Every line of the records that holds the word "chalcopyrite" should be copied.

[Dataset entries]
***

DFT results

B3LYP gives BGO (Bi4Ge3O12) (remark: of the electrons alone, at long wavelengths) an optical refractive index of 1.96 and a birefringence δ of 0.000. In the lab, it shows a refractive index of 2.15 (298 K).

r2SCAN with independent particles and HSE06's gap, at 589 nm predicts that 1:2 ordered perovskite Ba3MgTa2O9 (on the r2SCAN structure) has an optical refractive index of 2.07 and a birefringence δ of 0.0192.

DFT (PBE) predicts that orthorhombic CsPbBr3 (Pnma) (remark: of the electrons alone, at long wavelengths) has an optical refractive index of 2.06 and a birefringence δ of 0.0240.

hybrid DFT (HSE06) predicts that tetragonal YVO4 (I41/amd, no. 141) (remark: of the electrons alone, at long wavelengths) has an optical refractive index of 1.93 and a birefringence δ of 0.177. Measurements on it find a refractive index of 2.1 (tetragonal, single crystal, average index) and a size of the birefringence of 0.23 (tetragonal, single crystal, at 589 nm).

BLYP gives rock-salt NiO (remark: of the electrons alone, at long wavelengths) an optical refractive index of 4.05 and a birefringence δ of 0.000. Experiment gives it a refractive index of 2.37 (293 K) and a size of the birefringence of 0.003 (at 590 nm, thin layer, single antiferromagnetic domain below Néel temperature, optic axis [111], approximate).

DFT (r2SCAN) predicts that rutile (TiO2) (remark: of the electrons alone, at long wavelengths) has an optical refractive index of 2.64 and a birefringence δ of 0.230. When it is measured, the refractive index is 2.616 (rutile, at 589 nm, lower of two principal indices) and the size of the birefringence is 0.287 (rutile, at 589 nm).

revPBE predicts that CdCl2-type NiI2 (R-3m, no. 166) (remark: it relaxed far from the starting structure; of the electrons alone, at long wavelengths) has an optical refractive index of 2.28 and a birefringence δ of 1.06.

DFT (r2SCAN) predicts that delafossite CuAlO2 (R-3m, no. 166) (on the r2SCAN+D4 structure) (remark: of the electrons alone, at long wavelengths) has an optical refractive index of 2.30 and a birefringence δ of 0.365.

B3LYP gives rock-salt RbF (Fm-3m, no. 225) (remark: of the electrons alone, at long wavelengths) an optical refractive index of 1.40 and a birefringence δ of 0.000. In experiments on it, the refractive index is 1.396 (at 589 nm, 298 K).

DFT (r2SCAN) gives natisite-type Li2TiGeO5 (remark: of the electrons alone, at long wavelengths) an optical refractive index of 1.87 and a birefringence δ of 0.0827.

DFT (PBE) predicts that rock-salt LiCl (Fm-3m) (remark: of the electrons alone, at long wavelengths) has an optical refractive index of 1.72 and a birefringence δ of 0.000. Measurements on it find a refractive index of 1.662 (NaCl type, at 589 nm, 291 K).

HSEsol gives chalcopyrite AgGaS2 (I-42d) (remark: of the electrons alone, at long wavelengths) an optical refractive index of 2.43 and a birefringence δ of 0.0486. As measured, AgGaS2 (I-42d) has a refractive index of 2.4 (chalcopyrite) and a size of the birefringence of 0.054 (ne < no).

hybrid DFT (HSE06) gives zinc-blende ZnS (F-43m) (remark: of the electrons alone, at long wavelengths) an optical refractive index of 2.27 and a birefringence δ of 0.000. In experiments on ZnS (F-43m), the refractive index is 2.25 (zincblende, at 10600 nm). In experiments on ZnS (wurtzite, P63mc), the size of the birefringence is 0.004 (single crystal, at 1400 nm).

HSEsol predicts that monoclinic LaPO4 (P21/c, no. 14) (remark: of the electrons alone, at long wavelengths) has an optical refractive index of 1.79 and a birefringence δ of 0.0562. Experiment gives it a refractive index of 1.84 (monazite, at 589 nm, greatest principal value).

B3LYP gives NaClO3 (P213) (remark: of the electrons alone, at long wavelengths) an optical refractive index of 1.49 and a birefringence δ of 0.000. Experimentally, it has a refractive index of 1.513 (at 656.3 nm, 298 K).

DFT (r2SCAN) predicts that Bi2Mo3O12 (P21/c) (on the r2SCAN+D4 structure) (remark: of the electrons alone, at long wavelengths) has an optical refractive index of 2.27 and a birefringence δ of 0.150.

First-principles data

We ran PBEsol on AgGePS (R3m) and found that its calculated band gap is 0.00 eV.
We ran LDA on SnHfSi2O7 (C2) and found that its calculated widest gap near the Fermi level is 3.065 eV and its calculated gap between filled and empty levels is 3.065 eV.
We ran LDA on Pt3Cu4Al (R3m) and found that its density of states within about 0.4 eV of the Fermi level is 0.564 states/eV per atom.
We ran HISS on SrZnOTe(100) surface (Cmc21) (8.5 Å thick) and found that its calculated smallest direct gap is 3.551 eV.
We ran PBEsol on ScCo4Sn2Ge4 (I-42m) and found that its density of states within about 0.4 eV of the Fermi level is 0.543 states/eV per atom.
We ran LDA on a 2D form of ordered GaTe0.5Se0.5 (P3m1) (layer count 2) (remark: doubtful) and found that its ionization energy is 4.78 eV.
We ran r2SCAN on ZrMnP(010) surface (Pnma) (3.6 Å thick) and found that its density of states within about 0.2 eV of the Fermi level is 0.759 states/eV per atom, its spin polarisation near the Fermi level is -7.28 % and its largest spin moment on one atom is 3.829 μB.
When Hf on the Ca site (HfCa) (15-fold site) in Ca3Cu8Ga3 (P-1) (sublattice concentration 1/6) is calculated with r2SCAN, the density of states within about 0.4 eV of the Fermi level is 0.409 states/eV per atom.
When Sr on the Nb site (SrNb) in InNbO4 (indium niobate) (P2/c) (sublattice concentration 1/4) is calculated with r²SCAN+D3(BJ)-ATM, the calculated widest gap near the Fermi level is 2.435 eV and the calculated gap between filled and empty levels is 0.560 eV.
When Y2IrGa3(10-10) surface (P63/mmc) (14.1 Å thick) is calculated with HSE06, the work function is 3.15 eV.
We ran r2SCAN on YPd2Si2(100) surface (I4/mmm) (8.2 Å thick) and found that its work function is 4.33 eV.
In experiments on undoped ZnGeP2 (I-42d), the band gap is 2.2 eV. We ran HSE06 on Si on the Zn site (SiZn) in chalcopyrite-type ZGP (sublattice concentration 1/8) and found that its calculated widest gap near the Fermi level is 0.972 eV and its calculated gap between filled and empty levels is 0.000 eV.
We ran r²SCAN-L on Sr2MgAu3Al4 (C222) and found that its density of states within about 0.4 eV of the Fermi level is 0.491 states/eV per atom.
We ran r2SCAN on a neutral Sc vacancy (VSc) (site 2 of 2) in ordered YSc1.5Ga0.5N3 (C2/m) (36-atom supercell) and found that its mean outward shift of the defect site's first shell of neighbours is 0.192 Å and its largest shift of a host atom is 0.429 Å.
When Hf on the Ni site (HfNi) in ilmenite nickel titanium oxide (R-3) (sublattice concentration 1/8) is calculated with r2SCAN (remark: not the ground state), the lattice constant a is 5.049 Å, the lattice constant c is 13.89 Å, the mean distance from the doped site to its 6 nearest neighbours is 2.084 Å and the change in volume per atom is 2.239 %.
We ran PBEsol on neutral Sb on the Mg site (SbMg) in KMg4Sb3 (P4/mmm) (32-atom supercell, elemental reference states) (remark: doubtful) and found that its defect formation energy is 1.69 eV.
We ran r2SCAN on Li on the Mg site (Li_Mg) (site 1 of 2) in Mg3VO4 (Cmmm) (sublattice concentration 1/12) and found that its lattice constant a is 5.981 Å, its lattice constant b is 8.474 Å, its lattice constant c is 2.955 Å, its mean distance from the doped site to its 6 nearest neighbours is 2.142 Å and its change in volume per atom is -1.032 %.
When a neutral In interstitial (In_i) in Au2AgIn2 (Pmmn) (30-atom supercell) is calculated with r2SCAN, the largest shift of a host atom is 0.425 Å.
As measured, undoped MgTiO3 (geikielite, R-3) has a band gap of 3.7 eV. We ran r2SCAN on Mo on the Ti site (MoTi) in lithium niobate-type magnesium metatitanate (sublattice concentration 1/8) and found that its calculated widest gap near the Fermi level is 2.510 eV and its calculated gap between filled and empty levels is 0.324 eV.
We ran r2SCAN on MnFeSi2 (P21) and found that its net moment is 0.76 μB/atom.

***

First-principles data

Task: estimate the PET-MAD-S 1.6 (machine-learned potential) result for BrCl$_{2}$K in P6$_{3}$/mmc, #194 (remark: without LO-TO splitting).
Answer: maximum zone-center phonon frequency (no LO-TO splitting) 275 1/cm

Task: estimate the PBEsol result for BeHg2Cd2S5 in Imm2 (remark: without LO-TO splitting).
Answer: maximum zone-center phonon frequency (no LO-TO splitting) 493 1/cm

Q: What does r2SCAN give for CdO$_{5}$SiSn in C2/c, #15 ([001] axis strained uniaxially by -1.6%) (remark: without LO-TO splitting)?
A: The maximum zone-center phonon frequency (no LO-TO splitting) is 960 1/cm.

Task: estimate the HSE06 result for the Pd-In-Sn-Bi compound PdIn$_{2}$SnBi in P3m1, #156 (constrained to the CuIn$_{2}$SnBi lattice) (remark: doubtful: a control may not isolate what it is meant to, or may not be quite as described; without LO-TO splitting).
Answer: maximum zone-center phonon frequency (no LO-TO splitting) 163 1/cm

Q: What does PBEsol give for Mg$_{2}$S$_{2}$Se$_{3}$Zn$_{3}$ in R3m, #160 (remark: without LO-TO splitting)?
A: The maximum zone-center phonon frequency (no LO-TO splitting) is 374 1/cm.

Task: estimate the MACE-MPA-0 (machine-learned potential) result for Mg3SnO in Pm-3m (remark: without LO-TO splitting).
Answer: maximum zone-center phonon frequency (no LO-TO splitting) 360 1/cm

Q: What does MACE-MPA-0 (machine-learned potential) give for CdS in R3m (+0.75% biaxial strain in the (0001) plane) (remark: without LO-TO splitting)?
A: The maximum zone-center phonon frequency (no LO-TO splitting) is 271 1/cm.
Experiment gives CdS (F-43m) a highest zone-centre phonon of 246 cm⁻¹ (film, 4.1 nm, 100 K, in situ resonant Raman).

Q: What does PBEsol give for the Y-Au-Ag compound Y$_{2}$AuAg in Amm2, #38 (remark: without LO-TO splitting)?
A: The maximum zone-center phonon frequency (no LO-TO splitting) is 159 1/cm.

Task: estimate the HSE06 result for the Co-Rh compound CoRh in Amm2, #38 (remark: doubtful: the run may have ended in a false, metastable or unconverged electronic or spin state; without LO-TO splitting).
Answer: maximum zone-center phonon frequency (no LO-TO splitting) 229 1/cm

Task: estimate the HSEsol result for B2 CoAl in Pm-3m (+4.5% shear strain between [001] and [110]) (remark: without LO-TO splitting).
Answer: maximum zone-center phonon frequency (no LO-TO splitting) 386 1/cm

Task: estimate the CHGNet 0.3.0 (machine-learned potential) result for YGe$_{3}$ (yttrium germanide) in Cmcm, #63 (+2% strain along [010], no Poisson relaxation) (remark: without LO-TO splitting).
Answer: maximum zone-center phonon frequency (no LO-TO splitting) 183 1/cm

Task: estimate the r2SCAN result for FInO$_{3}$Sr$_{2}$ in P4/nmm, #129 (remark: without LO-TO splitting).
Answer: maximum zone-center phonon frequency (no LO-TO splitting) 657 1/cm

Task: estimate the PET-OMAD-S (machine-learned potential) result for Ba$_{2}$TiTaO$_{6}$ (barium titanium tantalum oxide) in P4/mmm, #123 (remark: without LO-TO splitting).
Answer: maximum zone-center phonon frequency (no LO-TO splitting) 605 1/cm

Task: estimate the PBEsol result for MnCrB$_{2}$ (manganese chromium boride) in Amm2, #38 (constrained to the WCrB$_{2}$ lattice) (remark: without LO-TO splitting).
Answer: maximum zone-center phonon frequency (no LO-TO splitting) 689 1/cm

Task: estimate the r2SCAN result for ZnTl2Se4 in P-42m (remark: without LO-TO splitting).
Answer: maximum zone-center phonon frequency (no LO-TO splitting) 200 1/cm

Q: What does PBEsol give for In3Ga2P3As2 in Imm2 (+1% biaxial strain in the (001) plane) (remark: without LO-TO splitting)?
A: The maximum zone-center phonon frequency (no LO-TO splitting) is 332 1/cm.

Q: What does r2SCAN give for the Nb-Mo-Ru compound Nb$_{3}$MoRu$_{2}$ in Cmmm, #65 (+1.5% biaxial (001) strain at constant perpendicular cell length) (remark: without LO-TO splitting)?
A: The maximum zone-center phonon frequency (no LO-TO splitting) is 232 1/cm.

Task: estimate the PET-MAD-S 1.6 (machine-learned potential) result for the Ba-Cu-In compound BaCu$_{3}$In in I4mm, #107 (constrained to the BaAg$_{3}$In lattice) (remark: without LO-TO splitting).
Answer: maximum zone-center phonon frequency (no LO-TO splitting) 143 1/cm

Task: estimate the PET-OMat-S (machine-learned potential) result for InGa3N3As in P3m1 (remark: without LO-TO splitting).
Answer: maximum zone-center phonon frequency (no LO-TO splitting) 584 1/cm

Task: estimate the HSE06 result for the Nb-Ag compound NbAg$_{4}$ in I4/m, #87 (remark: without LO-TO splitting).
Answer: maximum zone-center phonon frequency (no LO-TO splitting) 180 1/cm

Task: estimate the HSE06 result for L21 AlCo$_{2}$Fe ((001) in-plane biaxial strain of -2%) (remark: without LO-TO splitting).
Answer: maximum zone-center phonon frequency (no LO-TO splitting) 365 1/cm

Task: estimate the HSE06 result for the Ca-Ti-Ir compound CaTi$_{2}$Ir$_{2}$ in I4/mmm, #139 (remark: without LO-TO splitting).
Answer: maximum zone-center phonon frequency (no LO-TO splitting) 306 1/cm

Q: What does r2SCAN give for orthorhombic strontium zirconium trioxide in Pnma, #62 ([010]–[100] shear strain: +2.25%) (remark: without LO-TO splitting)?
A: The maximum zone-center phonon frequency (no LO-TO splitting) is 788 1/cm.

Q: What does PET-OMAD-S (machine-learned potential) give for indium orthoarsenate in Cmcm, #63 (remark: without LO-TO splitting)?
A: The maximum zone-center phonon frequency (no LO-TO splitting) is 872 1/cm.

***

■ **RESULT OF THIS TASK**
HSEsol gives chalcopyrite AgGaS2 (I-42d) (remark: of the electrons alone, at long wavelengths) an optical refractive index of 2.43 and a birefringence δ of 0.0486. As measured, AgGaS2 (I-42d) has a refractive index of 2.4 (chalcopyrite) and a size of the birefringence of 0.054 (ne < no).
In experiments on undoped ZnGeP2 (I-42d), the band gap is 2.2 eV. We ran HSE06 on Si on the Zn site (SiZn) in chalcopyrite-type ZGP (sublattice concentration 1/8) and found that its calculated widest gap near the Fermi level is 0.972 eV and its calculated gap between filled and empty levels is 0.000 eV.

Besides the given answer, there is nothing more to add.